We left this club and went to the spot. There's this hotel called the Armada, that name was really familiar to me and it wasn't till we left and I saw that the hotel was in the shape of a ship moored on the Nile{the Nile is everywhere here, its as unremarkable as a road to locals while every time I see it all I want to do is stare.} This is a posh hotel. The name says it's posh, the location says its posh, the ATM machine welcoming you into the hotel says its posh. Even the spicy food in there would be posh. One of the guys we were with had booked us the top floor of this star awarded hotel, connections, and we got to go there and have a private party.

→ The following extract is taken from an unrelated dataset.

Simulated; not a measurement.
{"formula": "MgNiN", "space_group": "P4/mmm", "property": "band gap", "method": {"name": "HSE06, without phonons or spin–orbit coupling", "program": "dft", "known_error": "In our tests HSE06 left no gap in two magnets that are measured to have one of about 1 eV or more."}, "notes": ["The calculation keeps the crystal's symmetry, so it could miss a gap that needs orbitals or charges to order, or atoms to pair.", "The remaining notes are on the crystal's structure and ground state.", "r²SCAN can give a metal moments that are too large, or that the real one lacks, and can choose the wrong order."], "caution": "Some of these results are doubtful; see the notes after them.", "structure": {"cell": {"a": 3.114, "c": 3.557}, "sites": [["Mg", "1a", 0, 0, 0], ["Ni", "1d", 0.5, 0.5, 0.5], ["N", "1c", 0.5, 0.5, 0]], "relaxed_in": "r²SCAN", "starting_structure": "a calculated one from the Alexandria database"}, "values": {"band_gap_eV": 0.0, "sizes_of_the_largest_moments_within_atomic_spheres_μB": {"Ni": 0.8, "N": 0.15}}, "ground_state": {"method": "r²SCAN", "program": "dft", "energy_above_hull_meV_per_atom": 69, "band_gap_eV": 0.0, "magnetic_order": "antiferromagnetic"}, "notes_on_the_results": {"notes": ["HSE06's state is the lower of two that were found with the d or f orbitals filled differently, by 64 meV per atom.", "The remaining notes are on the crystal's structure and ground state.", "In its magnetic order, a distortion shifts atoms by up to 0.01 Å, which is averaged out in the structure that is given.", "Without a U, r²SCAN may turn an insulating nitride with moments into a metal: in our tests HSE06 opened a gap of over 0.3 eV in 12 of 40 such metals."]}, "run_times": {"this_property": ["HSE06 single point with band energies, 2 runs (12 atoms, 147 k-points, bands at 11 k-points, spin-polarised): 74 to 81 s each on 16 vCPUs (Intel Xeon).", "PBEsol+U single point, 3 runs (12 atoms, 25 k-points, spin-polarised): 7 to 22 s each on 4 vCPUs (Intel Xeon), summing to 47 s.", "PBEsol+U search for the lowest filling of the orbitals (12 atoms, 25 k-points, spin-polarised, light settings): 2.6 min on 4 vCPUs (Intel Xeon).", "PBEsol+U single point (12 atoms, 25 k-points, spin-polarised): 10 s on 4 vCPUs (Intel Xeon).", "Together these used 56 vCPU-minutes."]}}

This was by no means a free party but when we entered there were wine glasses on the table for each of us and.... bottles of mineral water. We sat down and took over this place. A guy had his ipod and convinced the DJ to let him play music off it. The musical mix was eclectic to say the least, jumping from eminem to pitbull to nicki minaj to frank sinatra to fallout boy and the guys who sang losing my religion. There was an Indian dude with us who couldn't get enough of this, him and my Egyptian pal were on the floor the whole time, crooning with frank, crumping to nicki, air guitaring to fallout boy and raging with em. The thing about the people I was partying with was their international experience, a lot of the Egyptians here had spent a couple of years in America and this had changed them, sinatra isn't that common a music choice in most parts of the world, the Indian wasn't your typical Indian, he had been around too, dude could dance and he was the one who came up to me and said
“flashing them dead presidents huh.”
“you know am not black American right? Anyway here it would be dead Pharaohs.”

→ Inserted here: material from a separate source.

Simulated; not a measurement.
{"formula": "K3Mg(CO3)(PO4)", "space_group": "Pmmn", "property": "refractive index and optical absorption", "method": {"name": "r²SCAN by independent particles, moved to HSE06's gap, without excitons, local fields, phonons or spin–orbit coupling", "program": "dft", "known_error": "In our tests on 54 crystals with direct gaps over 1.2 eV, it missed the refractive index measured below the gap by 3% on average, while Abbe numbers were about a quarter too high, and absorption near the edge was often only half the measured."}, "notes": ["The onsets share the error of HSE06's gap. In our tests on 19 crystals other than halides to which it gave over 6 eV, HSE06 missed the measured gap, mostly an edge of absorption, by 0.65 eV on average, and was usually too narrow.", "The remaining notes are on the crystal's structure and ground state.", "The gap in r²SCAN is typically 20 to 30% too narrow, by our tests."], "values": {"refractive_index_at_long_wavelengths": 1.56, "electronic_permittivity": 2.43, "refractive_index_at_589_nm": 1.57, "refractive_index_at_589_nm_by_polarisation": {"along a": 1.59, "along b": 1.52, "along c": 1.59}, "birefringence_at_long_wavelengths": 0.068, "birefringence_at_589_nm": 0.072, "abbe_number": 77, "onset_of_direct_absorption_at_1_per_μm_eV": 7.75, "onset_above_band_gap_eV": 1.17, "onset_of_direct_absorption_at_10_per_μm_eV": 8.38, "direct_absorption_at_589_nm_per_μm": 0, "efficiency_of_an_ideal_solar_cell_0.5_μm_thick_by_direct_absorption_percent": 0.0}, "structure": {"origin_choice": 2, "cell": {"a": 5.606, "b": 6.785, "c": 9.388}, "sites": [["K", "2a", 0.25, 0.25, 0.0696], ["K", "4e", 0.25, 0.5111, 0.7068], ["Mg", "2b", 0.25, 0.75, 0.35], ["C", "2b", 0.25, 0.75, 0.081], ["P", "2a", 0.25, 0.25, 0.421], ["O", "2b", 0.25, 0.75, 0.9448], ["O", "4e", 0.25, 0.0647, 0.3261], ["O", "4f", 0.0256, 0.25, 0.5161], ["O", "4f", 0.5529, 0.25, 0.8466]], "relaxed_in": "r²SCAN", "starting_structure": "a calculated one from the Alexandria database"}, "ground_state": {"method": "r²SCAN", "program": "dft", "energy_above_hull_meV_per_atom": 0, "magnetic_order": "none"}, "notes_on_the_results": {"notes": ["Every transition is moved up by 1.14 eV, which makes the least direct gap 6.59 eV, as in HSE06. That is also its band gap, to within 0.02 eV.", "The transition across r²SCAN's least direct gap, at Γ, is forbidden or nearly so: its Kane energy 2|p|²/m is under 0.01 eV. The first transition at that point whose mean Kane energy is 1 eV or more lies 1.23 eV higher.", "Direct absorption that is under 1 per μm, but can still matter in a thick piece, begins at the least direct gap of 6.59 eV.", "Some polarisation reaches 1 per μm at 7.68 eV, and at 7.96 eV all of them do, a spread of 0.28 eV. By axis, it is first reached at 7.68 eV along a, 7.96 eV along b and 7.70 eV along c.", "Up to 14 eV, the mean ε₂, smoothed by 0.1 eV, has peaks of 3.8 at 8.9 eV and 2.6 at 10.9 eV."]}, "run_times": {"this_property": ["HSE06 single point with band energies (26 atoms, 18 k-points, bands at 8 k-points): 31 s on 16 vCPUs (Intel Xeon).", "r²SCAN single point with independent-particle optics (26 atoms, 48 k-points, 24-point k-mesh for the optics, 165 bands, k·p interpolation between the k-points): 87 s on 4 vCPUs (Intel Xeon).", "r²SCAN single point with independent-particle optics (26 atoms, 48 k-points, 1 k-point for the optics, 49 empty bands): 51 s on 4 vCPUs (Intel Xeon).", "Together these used 17 vCPU-minutes."]}}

I ordered a shisha because when you come to Egypt have one, have one every day. You can find it at the local cafĂ©’s for twenty American cents, and when it hits, it hits. There’s no head rush like an Egyptian shisha head-rush. They keep laughing at how weak I am when I can't stand up immediately and I tell them if being weak feels this good I never want to be strong. I lost my head, it's somewhere out there wondering. That's how it feels, the smoke rushes straight to your brain taking you on such a head trip you have to take off your shoes and belt.

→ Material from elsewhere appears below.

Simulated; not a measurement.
{"formula": "Ca2SeS", "space_group": "P4/mmm", "property": "effective masses", "method": {"name": "r²SCAN without spin–orbit coupling or phonons, as the bare bands' conductivity masses, averaged over each edge's carriers at 300 K", "program": "The DFT code and BoltzTraP2 26.3.1", "known_error": "In our tests against HSE06 with spin–orbit coupling, r²SCAN's mean masses were 8% off for the electrons of 12 semiconductors and 13% off for the holes of nine, which were mostly too light."}, "notes": ["A carrier's mass is the harmonic mean over directions.", "The distance to the next band is the least at one k-point, among the states within 0.1 eV of the edge.", "Spin–orbit coupling splits a degenerate valence top, and can make the holes' density-of-states mass lighter.", "The remaining notes are on the crystal's structure and ground state.", "The gap in r²SCAN is typically 20 to 30% too narrow, by our tests."], "caution": "The crystal's structure or ground state is in some doubt; see the notes after the results.", "values": {"electron_mass_mₑ": 0.42, "electron_masses_by_direction_mₑ": {"in the ab plane": 0.41, "along c": 0.45}, "electron_density_of_states_mass_mₑ": 0.94, "effective_density_of_conduction_states_at_300_K_per_cm3": 2.3e+19, "conduction_bottom_at": "Γ", "distance_to_the_next_conduction_band_eV": 0.0, "hole_mass_mₑ": 0.81, "hole_masses_by_direction_mₑ": {"in the ab plane": 0.77, "along c": 0.89}, "hole_density_of_states_mass_mₑ": 1.4, "effective_density_of_valence_states_at_300_K_per_cm3": 4.3e+19, "valence_top_at": "Γ", "distance_to_the_next_valence_band_eV": 0.0}, "structure": {"cell": {"a": 4.115, "c": 5.819}, "sites": [["Ca", "1a", 0, 0, 0], ["Ca", "1d", 0.5, 0.5, 0.5], ["Se", "1b", 0, 0, 0.5], ["S", "1c", 0.5, 0.5, 0]], "relaxed_in": "r²SCAN", "starting_structure": "a calculated one from the Alexandria database"}, "ground_state": {"method": "r²SCAN", "program": "dft", "energy_above_hull_meV_per_atom": 16, "magnetic_order": "none"}, "notes_on_the_results": {"notes": ["Two bands meet at the valence top, to within 5 meV.", "The remaining notes are on the crystal's structure and ground state.", "Another structure of this formula, one from Alexandria in space group R-3m, lies 9 meV per atom below the crystal."]}, "run_times": {"this_property": ["r²SCAN single point with band energies, 6 runs (4 atoms, 96 k-points): from 6 s (bands at 203 k-points) to 10 s (bands at 320 k-points) on 4 vCPUs (AMD EPYC), summing to 50 s.", "BoltzTraP2, band interpolation and Boltzmann transport (4 atoms, 5 bands, 539 irreducible k-points): 20 s on 4 vCPUs (AMD EPYC).", "Together these used 4.7 vCPU-minutes."]}}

We left the club at around four thirty, my flatmate got to see Cairo one last time as we drove around the streets, this part of the journey was tinged with a certain sadness, she kept looking off into the distance, playing with her phone instead of being there with us as if already preparing to detach herself from all these people she had met on her trip.  She was looking forward to italy but at the same time she had to say goodbye to egypt, all her friends, all the sights, all the memories. She looked away from me and sniffled just a little. I had no idea what to do or what to say. Bitter goodbyes and sweet memories had her in their grip and until they let her go there was nothing I could do. When  you travel you get so homesick and then it's time to go back home, but when you're in a place you may never see again it's like you're losing home all over and this time  you know its terminal. Sure there's facebook but that's just morphine when what you really need is a cure. "the worst thing about being a traveller is this part, the goodbyes no even worse it changes you and soon all you can relate to is other travellers because they are different in some way.” she said as she looked out of the window as her home passed by her one last time.

On the bright side now I'll have a room to myself.

1 comment:

  1. Hahah I like your bright side =)Of course you realize waiting until she's gone to admit you were sharing a room with an exotic Italian girl is just wrong, right? That's a blog post in itself right there!